I have the following problem. I have two vectors $ \begin{bmatrix} \alpha_1\\ \beta_1 \end{bmatrix} $ and $ \begin{bmatrix} \alpha_2\\ \beta_2 \end{bmatrix} $ where the entries of the vector are complex numbers and the length of both vectors is 1. I also have the following (bigger vector): $$ V = \frac{1}{2}\begin{bmatrix} 2\alpha_1\alpha_2\\ \alpha_1\beta_2 + \alpha_2\beta_1 \\ \alpha_1\beta_2 + \alpha_2\beta_1\\ 2\beta_1\beta_2 \\ 0 \\ 0 \\ 0 \\ 0 \end{bmatrix} $$ Now I calculate V$^\dagger$V where V$^\dagger$ is the complex conjugate of V. This gives:
$$ V^\dagger V = \begin{bmatrix} \alpha_1^*\alpha_2^* & \frac{\alpha_1^*\beta_2^* + \alpha_2^*\beta_1^*}{2} & \frac{\alpha_1^*\beta_2^* + \alpha_2^*\beta_1^*}{2} & \beta_1^*\beta_2^* & 0 & 0 & 0 & 0 \end{bmatrix} \begin{bmatrix} \alpha_1\alpha_2\\ \frac{\alpha_1\beta_2 + \alpha_2\beta_1}{2} \\ \frac{\alpha_1\beta_2 + \alpha_2\beta_1}{2}\\ \beta_1\beta_2 \\ 0 \\ 0 \\ 0 \\ 0 \end{bmatrix} $$ $$ = \alpha_1^*\alpha_1\alpha_2^*\alpha_2 + \frac{(\alpha_1^*\beta_2^* + \alpha_2^*\beta_1^*)(\alpha_1\beta_2 + \alpha_2\beta_1)}{4} + \beta_1^*\beta_1\beta_2^*\beta_2 $$
Where the star denotes the complex conjugate of the number.

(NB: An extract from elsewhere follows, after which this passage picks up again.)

0.7048, 0.029, 0.9466], ["O", 0.1738, 0.8518, 0.6274], ["O", 0.2616, 0.8378, 0.8729], ["Si", 0.9862, 0.1464, 0.6405], ["N", 0.9534, 0.0776, 0.9179], ["O", 0.735, 0.1166, 0.8125], ["O", 0.8986, 0.0252, 0.8095], ["Si", 0.3167, 0.5725, 0.7766], ["O", 0.5517, 0.5076, 0.7219], ["N", 0.1568, 0.2985, 0.9597], ["Si", 0.2018, 0.8888, 0.7357], ["O", 0.0038, 0.5264, 0.7564], ["O", 0.5126, 0.5396, 0.8253], ["Si", 0.0934, 0.3741, 0.8595], ["Si", 0.6028, 0.4362, 0.7454], ["O", 0.3879, 0.6995, 0.9632], ["O", 0.1143, 0.3019, 0.629], ["Si", 0.8209, 0.9176, 0.7833], ["Si", 0.2124, 0.6265, 0.8255], ["O", 0.485, 0.6563, 0.7784], ["Y", 0.3694, 0.1638, 0.7042], ["O", 0.0034, 0.675, 0.876], ["N", 0.5493, 0.9996, 0.9626], ["N", 0.3395, 0.9718, 0.6749], ["Y", 0.6103, 0.0203, 0.6695], ["O", 0.6059, 0.8201, 0.6339], ["O", 0.7603, 0.4618, 0.7375], ["N", 0.4291, 0.2952, 0.8597], ["O", 0.4462, 0.4508, 0.9618], ["N", 0.4781, 0.1135, 0.8953], ["Si", 0.4153, 0.8445, 0.9499], ["Si", 0.112, 0.7227, 0.9389], ["Y", 0.9617, 0.6806, 0.652], ["O", 0.8027, 0.6585, 0.9622], ["N", 0.8611, 0.0583, 0.8615], ["O", 0.725, 0.3828, 0.9616], ["O", 0.1359, 0.0382, 0.8215], ["N", 0.1408, 0.9906, 0.723], ["Si", 0.1484, 0.6771, 0.8804], ["Si", 0.0101, 0.1516, 0.9488], ["O", 0.1458, 0.1511, 0.7699], ["Y", 0.8404, 0.4218, 0.8334], ["N", 0.98, 0.3103, 0.8326]]}, "definitions": "The barrier for holes is the channel's valence edge less the insulator's, and that for electrons is the insulator's conduction edge less the channel's. By our own rule, the glass's valence edge passes over one filled level for every 20 anions, which in oxides usually puts it 0.2 to 0.7 eV under the highest, and with nitrogen can put it further. Its conduction edge passes over up to as many empty levels that are spread over fewer than ten atoms.", "run_times": ["r²SCAN and HSE06 on the channel's crystal (4 atoms): 11 s on 16 vCPUs (Intel Xeon).", "melt, quench and vibrations of the glass with PET-MAD, 6 runs (109 atoms): 800 to 2,280 s each on 4 vCPUs (AMD EPYC, Intel Xeon).", "r²SCAN relaxation of the glass in the DFT code, 6 runs (109 atoms): 178 to 402 s each on 16 vCPUs (AMD EPYC).", "levels of the glass in the DFT code, once with HSE06 and twice with dielectric-dependent PBE0, 6 runs (109 atoms): 219 to 388 s each on 16 vCPUs (AMD EPYC, Intel Xeon).", "melt and quench of the insulator on the channel with PET-MAD, 10 runs (299 atoms): 759 to 1,941 s each on 16 vCPUs (AMD EPYC, Intel Xeon).", "r²SCAN relaxation of the stack in the DFT code, 10 runs (389 atoms): 534 to 835 s each on 16 vCPUs (AMD EPYC)."]}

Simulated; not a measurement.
{"material": "amorphous Zn₆₆Al₃₄ oxide", "family": "amorphous oxide semiconductors", "design": {"base": "Zn", "second": "Al", "second_percent": 34, "third": null, "third_percent": 0, "fourth": null, "fourth_percent": 0}, "nominal_atomic_percent": {"Al": 15.67, "O": 53.92, "Zn": 30.41}, "method": "One cell of this glass, which learned potentials quenched from the melt and DFT then relaxed. One cell's values scatter about the glass's. Springs kept the hot anions from pairing. So fast a quench leaves more disorder than a real glass has, and the composition may really crystallise or unmix. VASP then calculated the cells in r²SCAN+rVV10 at one k-point, without spin. A learned potential proposes how the ions follow a strain or a field, and directions in which it slides are pinned. That can leave one cell's modulus a fifth too high. The moduli are Voigt's averages, an upper bound. Neighbours are counted within 1.32 times the cation's usual distance to its three nearest anions, and their means are over the cations. The mean bond length averages each kind of bond's median. The formation energy is from the elements' crystals and molecules, with no correction. The electrons' responses are plain r²SCAN's. The spectrum is of independent electrons on a finer mesh, with the empty bands raised by HSE06's shift. Tauc's line is fitted where α is 30,000 to 200,000 per cm, and no gap is given where it ends well below the cells' lowest transitions. The index is at 633 nm, from ε∞ in a finite field, with that spectrum's dispersion.", "check_against_measurements": {"summary": "Against measurements on dense films and bulk glasses of oxides and oxynitrides, this method's mean error, and its root-mean-square error in a change, were: density 1% low and 5% (45 cases); Young's modulus 18% low and 21% (29 cases); index 1% high and 3% (34 cases); dielectric constant κ 3% low and 37% (76 cases); Tauc gap 13% low and 23% (31 cases, and 1 with no value). Over amorphous materials of all sorts, they were 1% high and 2% for 50 bond lengths, and 1% high and 13% for 53 coordination numbers. No formation energy or thermal conductivity was compared.", "properties": {"density": {"bar": "met", "least_change_taken_as_resolved": "12%"}, "Young's modulus": {"bar": "missed, with an error in a change of 21% (23% among films), against a bar of 11% and 64% for predicting no change", "least_change_taken_as_resolved": "26%"}, "refractive index": {"bar": "missed, with an error in a change of 4.1% among films, against a bar of 3.5% and 19% for predicting no change", "least_change_taken_as_resolved": "7%"}, "dielectric constant κ": {"bar": "missed, with an error in a change of 37% (45% among films), against a bar of 15% and 90% for predicting no change", "least_change_taken_as_resolved": "57%"}, "mean bond length": {"bar": "missed, with an error in a change of 2.7% among films, against a bar of 2% and 22% for predicting no change", "least_change_taken_as_resolved": "4%"}, "mean coordination number": {"bar": "missed, with an error in a change of 13% (15% among films), against a bar of 10% and 69% for predicting no change", "least_change_taken_as_resolved": "17%"}}}, "atoms_in_the_cell": {"Al": 16, "O": 55, "Zn": 31}, "density_g_per_cm3": 4.538, "youngs_modulus_gpa": 100.47, "mean_coordination": 4.128, "mean_bond_length_angstrom": 1.905, "formation_energy_ev_per_atom": -2.179, "static_dielectric_constant": 10.487, "refractive_index": 1.855, "bulk_modulus_gpa": 95.364, "shear_modulus_gpa": 37.93, "electronic_dielectric_constant": 3.329, "hse06_gap_between_levels_at_gamma_ev": 3.083, "failures": [], "structure_from_the_learned_potential": {"cubic_cell_side_angstrom": 10.79, "positions_angstrom": {"Al": [[4.033, 3.555, 8.479], [7.051, 3.869, 7.915], [4.998, 6.394, 7.302], [0.594, 4.25, 4.36], [3.979, 0.666, 9.5], [3.057, 1.99, 6.449], [8.075, 10.788, 0.876], [3.166, 0.332, 1.508], [0.755, 4.092, 1.321], [1.524, 9.813, 10.372], [8.164, 6.65, 7.067], [4.753, 0.465, 4.127], [1.177, 4.864, 9.342], [3.316, 8.674, 8.278], [1.187, 9.914, 6.408], [6.504, 1.833, 10.012]], "O": [[8.479, 4.151, 0.271], [5.185, 2.982, 9.829], [0.64, 0.429, 9.712], [8.563, 10.364, 10.025], [2.448, 4.0, 1.774], [4.267, 9.819, 1.319], [1.808, 2.954, 4.508], [10.348, 7.778, 2.827], [4.738, 9.495, 4.19], [10.319, 10.116, 7.0], [5.434, 4.762, 7.987], [8.29, 5.164, 8.131], [5.667, 7.418, 2.6], [4.009, 7.092, 8.648], [3.128, 3.745, 6.884], [6.419, 7.938, 10.201], [9.936, 0.394, 4.535], [6.492, 0.854, 3.835], [10.644, 4.403, 2.772], [0.118, 3.485, 8.778], [3.218, 1.466, 0.135], [10.224, 3.509, 5.542], [8.274, 8.843, 4.378], [5.674, 0.293, 9.65], [4.478, 1.461, 5.55], [0.678, 5.45, 0.159], [9.403, 0.273, 1.977], [1.712, 8.741, 7.63], [6.515, 7.285, 7.062], [4.301, 9.388, 7.056], [8.717, 5.941, 5.563], [4.584, 5.506, 0.727], [2.7, 4.029, 9.594], [1.705, 9.042, 4.963], [1.577, 10.378, 1.293], [0.235, 2.64, 0.496], [3.613, 1.129, 2.973], [2.376, 7.425, 2.387], [7.087, 3.236, 6.3], [8.068, 3.1, 3.395], [7.13, 1.506, 0.839], [1.162, 5.784, 4.902], [7.697, 2.537, 8.926], [0.89, 5.854, 7.911], [5.046, 3.665, 2.582], [7.184, 9.485, 1.592], [0.721, 8.3, 10.206], [1.733, 0.823, 6.324], [8.942, 7.269, 0.178], [3.144, 9.862, 9.591], [3.518, 1.742, 8.206], [7.749, 5.926, 2.623], [3.914, 6.616, 5.958], [7.246, 10.705, 6.702], [9.122, 7.779, 7.996]], "Zn": [[8.761, 4.38, 2.111], [6.454, 1.48, 5.952], [7.335, 7.462, 1.349], [6.426, 2.374, 2.494], [1.573, 2.181, 9.694], [2.399, 5.471, 6.327], [5.02, 6.692, 10.206], [4.003, 8.385, 2.554], [8.551, 1.28, 3.6], [8.794, 6.977, 3.903], [9.867, 10.676, 8.701], [10.332, 4.53, 7.168], [10.787, 7.35, 0.937], [8.22, 8.483, 9.575], [8.292, 4.07, 5.061], [0.248, 7.704, 8.365], [6.158, 9.253, 7.0], [5.757, 5.494, 2.503], [8.81, 10.051, 5.841], [6.563, 9.06, 3.486], [2.924, 5.884, 1.604], [3.315, 3.044, 3.327], [0.386, 1.682, 5.222], [3.562, 8.48, 5.423], [0.175, 0.869, 1.094], [1.197, 7.466, 3.935], [9.413, 2.977, 9.92], [4.072, 3.542, 0.577], [8.631, 5.687, 10.034], [5.71, 9.575, 0.163], [9.888, 9.591, 3.266]]}}, "structure_relaxed_by_dft": {"cubic_cell_side_angstrom": 10.69, "positions_angstrom": {"Al": [[4.147, 3.597, 8.227], [6.981, 3.665, 8.04], [4.972, 6.566, 7.297], [0.627, 4.221, 4.432], [3.971, 0.733, 9.251], [2.914, 2.155, 6.175], [7.824, 10.63, 0.945], [3.237, 0.379, 1.362], [0.817, 4.119, 1.406], [1.321, 9.87, 10.198], [8.04, 6.572, 7.102], [4.707, 0.461, 4.047], [1.351, 4.738, 9.274], [3.198, 8.697, 8.249], [1.018, 9.855, 6.381], [6.732, 1.353, 9.623]], "O": [[8.255, 4.127, 0.214], [5.657, 2.694, 8.91], [0.263, 0.466, 9.546], [8.112, 10.363, 9.9], [2.498, 3.946, 1.852], [4.15, 9.627, 1.14], [1.849, 2.873, 4.66], [10.306, 7.703, 2.88], [4.614, 9.404, 4.072], [10.074, 10.098, 6.989], [5.436, 4.991, 8.072], [8.229, 5.027, 8.128], [5.458, 7.227, 2.612], [4.009, 7.213, 8.693], [3.278, 3.842, 6.685], [6.468, 7.558, 10.158], [9.799, 0.351, 4.481], [6.437, 0.848, 3.838], [10.6, 4.461, 2.852], [0.301, 3.379, 8.655], [3.677, 1.551, 0.109], [10.115, 3.488, 5.56], [8.136, 8.717, 4.329], [5.575, 0.002, 9.272], [4.347, 1.399, 5.487], [0.767, 5.356, 0.144], [9.228, 0.213, 1.919], [1.63, 8.648, 7.507], [6.495, 7.423, 7.077], [4.205, 9.44, 7.043], [8.636, 5.864, 5.61], [4.8, 5.102, 0.766], [3.016, 4.227, 9.447], [1.617, 9.108, 4.892], [1.578, 10.511, 1.152], [0.066, 2.745, 0.704], [3.625, 1.136, 2.863], [2.28, 7.224, 2.274], [6.98, 3.236, 6.343], [8.017, 3.062, 3.33], [6.855, 1.419, 0.74], [1.185, 5.762, 4.944], [8.122, 2.167, 8.772], [0.941, 5.769, 7.888], [5.137, 3.655, 3.144], [6.987, 9.277, 1.593], [0.803, 8.244, 10.156], [1.534, 0.938, 6.49], [9.018, 7.245, 0.293], [2.897, 10.021, 9.395], [3.285, 1.852, 8.087], [7.733, 5.865, 2.681], [3.885, 6.719, 5.954], [7.273, 0.078, 6.829], [9.07, 7.626, 8.031]], "Zn": [[8.74, 4.319, 2.044], [6.341, 1.518, 5.879], [7.294, 7.281, 1.364], [6.327, 2.405, 2.366], [1.269, 1.692, 8.436], [2.399, 5.577, 6.398], [5.125, 6.167, 9.944], [3.848, 8.322, 2.483], [8.405, 1.228, 3.552], [8.828, 6.869, 3.951], [9.192, 0.38, 8.378], [10.137, 4.563, 7.195], [0.227, 7.247, 1.019], [8.251, 8.424, 9.597], [8.131, 4.021, 5.022], [0.267, 7.584, 8.391], [6.059, 9.432, 7.341], [5.8, 5.361, 2.748], [8.618, 9.854, 5.778], [6.409, 8.779, 3.491], [3.252, 5.795, 1.654], [3.353, 3.03, 3.392], [0.171, 1.679, 5.273], [3.483, 8.56, 5.425], [0.067, 0.957, 1.045], [1.241, 7.413, 3.957], [9.48, 2.982, 9.954], [3.844, 3.429, 0.419], [8.588, 5.716, 9.995], [5.574, 9.177, 0.033], [9.787, 9.489, 3.225]]}}, "run_times": ["melt and quench on the learned potential PET-MAD-S 1.6 (with VASP's single points, to correct its pressure), 6 runs (102 atoms): 3,200 to 4,021 s each on 16 vCPUs (AMD EPYC).", "r²SCAN+rVV10 relaxation in VASP, 6 runs (102 atoms): 488 to 2,297 s each on 16 vCPUs (AMD EPYC, Intel Xeon).", "r²SCAN response to a field in VASP, 4 runs (102 atoms): 940 to 2,223 s each on 16 vCPUs (AMD EPYC, Intel Xeon).", "r²SCAN+rVV10 force constants in VASP, 4 runs (102 atoms): 1,220 to 1,595 s each on 16 vCPUs (AMD EPYC, Intel Xeon).", "r²SCAN+rVV10 elastic constants in VASP, 6 runs (102 atoms): 1,533 to 2,705 s each on 16 vCPUs (AMD EPYC).", "HSE06 levels in VASP, 4 runs (102 atoms): 172 to 358 s each on 16 vCPUs (AMD EPYC, Intel Xeon).", "r²SCAN optical spectrum in VASP, 4 runs (102 atoms): 875 to 1,266 s each on 16 vCPUs (AMD EPYC, Intel Xeon)."]}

Now I have to prove that the number above is equal to the following:
$$ V^\dagger V = \frac{1}{2} + \frac{(\alpha_1^*\alpha_2+\beta_1^*\beta_2)(\alpha_2^*\alpha_1+\beta_2^*\beta_1)}{2} $$
I tried rewriting and working out the term above but that didn't work and I probably made a mistake somewhere. Also, after writing out the whole equation, I was not sure how to proceed. I am wondering if there is an easy way to show the validity of this equation. Any help would be greatly appreciated!